To help define accuracy, we use a Data Quality Framework. Part of the Data Quality Framework are the Data Quality definitions. There are many Data Quality Framework tools which can help but as our dataset is relatively simple, we settled for a simple matrix to get us going (examples of which are shown below). As a community, we decided the accuracy levels as well as the processes surrounding them. This was done via two in-person meetings, a lot of online calls, and five changes to our business rules regarding data quality. All of this happened over several months. Despite the dataset being simple, it wasn't an easy operation. Collaboration was key, and it was important to have the end users and technical operators in the meetings and on the calls to discuss what data is accurate (to each individual) and how the data is actually used.
Once we defined what data needed to be accurate, we then broke down the definition of accuracy per data item. We simply did this by looking at the data structure of the questionnaire and then applied the quality levels in a table.
Below you an see a sample data structure of one of the questions:
Figure 1: Sample data structure of a single question with the data accuracy levels defined
In the table below you can see an example of data quality and accuracy definitions which are set to all of our questions.
|Data Item||Data Quality Level||Accuracy Metric - What makes this accurate? Definition of logic to enforce the accuracy|
|All question values||100%||Response should be under 1,000 characters.|
|Verification selection (per question)||100%||The Verification selection input should always have an answer of Accurate, Updated During Verification, Inaccurate. This is handled by the JSON Validation Schema.|
|Corrected response (per question)||100%||If Verification Selection of a given question is updated during verification, the corrected response should not be null and should be different from the response object value (see Figure 2).|
Table 2: Sample of data quality and accuracy definitions
More complicated data quality and accuracy metrics
As some of our questions are conditional, and the responses to some questions trigger more questions, we also have more specific data quality definitions for specific question types (see Table 3)

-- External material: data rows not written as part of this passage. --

G0W0+BSE predicts that cubic barium zirconate (Pm-3m) (uniaxially strained by +1% along [001]) has a refractive index at λ = 589 nm from the Bethe–Salpeter equation of 2.240. r2SCAN meta-GGA predicts that SnSi7 (I-42m) has a V/N of 21.6 Å^3/atom. PBEsol+SOC gives Fe<sub>2</sub>Pd<sub>4</sub>CuPt (Cmmm) a DOS near E<sub>F</sub> (about ±0.4 eV) of 0.815 states/eV per atom, a maximum local spin moment of 3.204 μ_B and a maximum absolute local orbital moment of 0.097 μ_B. r2SCAN meta-GGA predicts that LuYO<sub>4</sub> (Cm) has a heat of formation of -3.22 eV/atom.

DFT results

reaction of H<sub>3</sub>PO<sub>4</sub> with GaCl<sub>2</sub>(H<sub>2</sub>O)–SbH<sub>2</sub> (model compound for GaSb) that cleaves the Ga–Sb linkage in aqueous solution, with 3 extra water molecules treated explicitly, 1 mol L⁻¹ etchant, direct pathway involving no adduct by ωB97M-V/SMD//B3LYP-D4 (remark: this method missed its lab check; includes the metal's uptake of water; the metal may hold too few waters) → electronic energy change on forming the reactant complex from the isolated reactants -58.3 kJ mol⁻¹, electronic energy of the transition state relative to the separated reactants (Ga-O forms, Ga-Sb breaks and 2 H transfers) 49.8 kJ/mol, relative electronic energy of the product complex (separated reactants set to zero) -52.3 kJ mol⁻¹
the aqueous oxidation of the Ge-Si bond of Ge(SiH3)F2-SiH3 (a cluster model of SiGe) by HO2⁻, 3 further explicit waters, etchant at 1 mol/L, multistep oxidation by ωB97M-V/SMD//B3LYP-D4 (remark: this method missed its lab check) → electronic energy change on forming the reactant complex from the isolated reactants -50.9 kJ mol⁻¹, electronic energy change from the separated reactants to the first intermediate (adduct) -98.4 kJ mol⁻¹, electronic energy of the second transition state relative to the separated reactants (Si-O forms, Ge-Si breaks and Ge-O breaks) -47.1 kJ/mol, electronic energy of the second intermediate relative to the separated reactants (with the bond broken and nothing in its place) -114.8 kJ/mol, electronic energy of the third transition state relative to the separated reactants (Ge-O forms and O-O breaks) -62.7 kJ/mol, relative electronic energy of the product complex (separated reactants set to zero) -575.5 kJ mol⁻¹
Si–N bond cleavage by F⁻ in the silicon nitride cluster model Si(NH<sub>2</sub>)<sub>2</sub>(OH)-NHSiH<sub>3</sub> in aqueous solution, 3 additional explicit H₂O, etchant at 1 mol L⁻¹, associative reaction path by ωB97M-V/SMD//B3LYP-D4 (remark: this method missed its lab check) → electronic energy change on forming the reactant complex from the isolated reactants -50.9 kJ mol⁻¹, electronic energy of the Si–F bond-forming first transition state with respect to the separated reactants -22.5 kJ mol⁻¹, electronic energy change from the separated reactants to the first intermediate (adduct) -50.8 kJ mol⁻¹, electronic energy change from the isolated reactants to transition state 2 (hydrogen transfer) -6.4 kJ mol⁻¹, ΔE<sub>elec</sub> of INT2 (adduct) vs. separated reactants -18.4 kJ mol⁻¹, TS3 electronic energy referenced to the free reactants (Si-N bond-breaking and H-transfer step) -7.6 kJ mol⁻¹
breaking of the Ga-O bond in a cluster model of Ga<sub>2</sub>O<sub>3</sub>, Ga(OH)F(H<sub>2</sub>O)-OGa(OH)<sub>2</sub>(H<sub>2</sub>O), on reaction with HF<sub>2</sub>⁻ in the aqueous phase, with 3 extra explicit water molecules and 1 M etchant, route where the new group first attaches to the metal by ωB97M-V/SMD//B3LYP-D4 (remark: this method missed its lab check; includes the metal's uptake of water; the metal may hold too few waters; forms with a further bridge, which can be much lower, were left out) → electronic energy change on forming the reactant complex from the isolated reactants -81.3 kJ mol⁻¹, electronic energy of the Ga–F bond-forming first transition state with respect to the separated reactants -73.0 kJ mol⁻¹, E<sub>el</sub>(INT1, bond intact, new non-water group on the metal) − E<sub>el</sub>(separated reactants) -133.6 kJ mol⁻¹, electronic energy at the second saddle point (forming Ga···F bond) with the separated reactants taken as zero -101.1 kJ mol⁻¹, electronic energy change from separated reactants to the second intermediate, in which the metal has gained a ligand other than water and the bond is still intact -145.4 kJ mol⁻¹, electronic energy of the gallium–oxygen bond cleavage transition state (TS3) referenced to the infinitely separated reactants -110.1 kJ mol⁻¹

|Data Item||Data Quality Level Score||Accuracy Metric - What makes this accurate? Definition of logic to enforce the accuracy|
|Question key wh-5-2. (Each of the 3,000 questions has a unique ID, for example wh-5-2 or wh-5-1)||100%||
If question wh-5-1 is validated as accurate and has the value True then the verified response of wh-5-2 should also be True and verified as accurate
Also - must be a boolean response
|Any multiple choice question||100%||
Any multiple point questions shouldn't have "None of the above checked" while having more than one additional checkbox checked in the same question set (see figure 3)
Also - array of strings response. Array can't be empty
|String-field questions - shouldn't contain non-ASCII characters||80%||It was decided to have a simple ASCII set up to the question responses. But as the database supports UTF-8 characters, no alerts of the data will be raised unless over 20% of the answers contain non-ASCII characters.|
Table 3: Sample of some more specific data quality definitions
Below you can see an example of data quality failings:
Figure 2: Example of data quality failings. In the first row you can see that the facility response and the corrected response match, which should never happen. Either the verifier has entered the data incorrectly or there has been a data transfer issue in the submission to the database. The second row shows what a valid response should look like.
Figure 3: Example of data quality failing. This failing is due to the fact that you can't have "None of the above" selected with other valid inputs in the same question set
Once the data quality levels and accuracy metrics were defined by the community, we updated the business rules. At this point we turned this into Quality Assurance (QA) code. Currently there are 22 data quality checks which are run over each assessment. Most of the QA checks affect each question and verified response. This provides our end users (the brands) with really good accurate data and at low cost.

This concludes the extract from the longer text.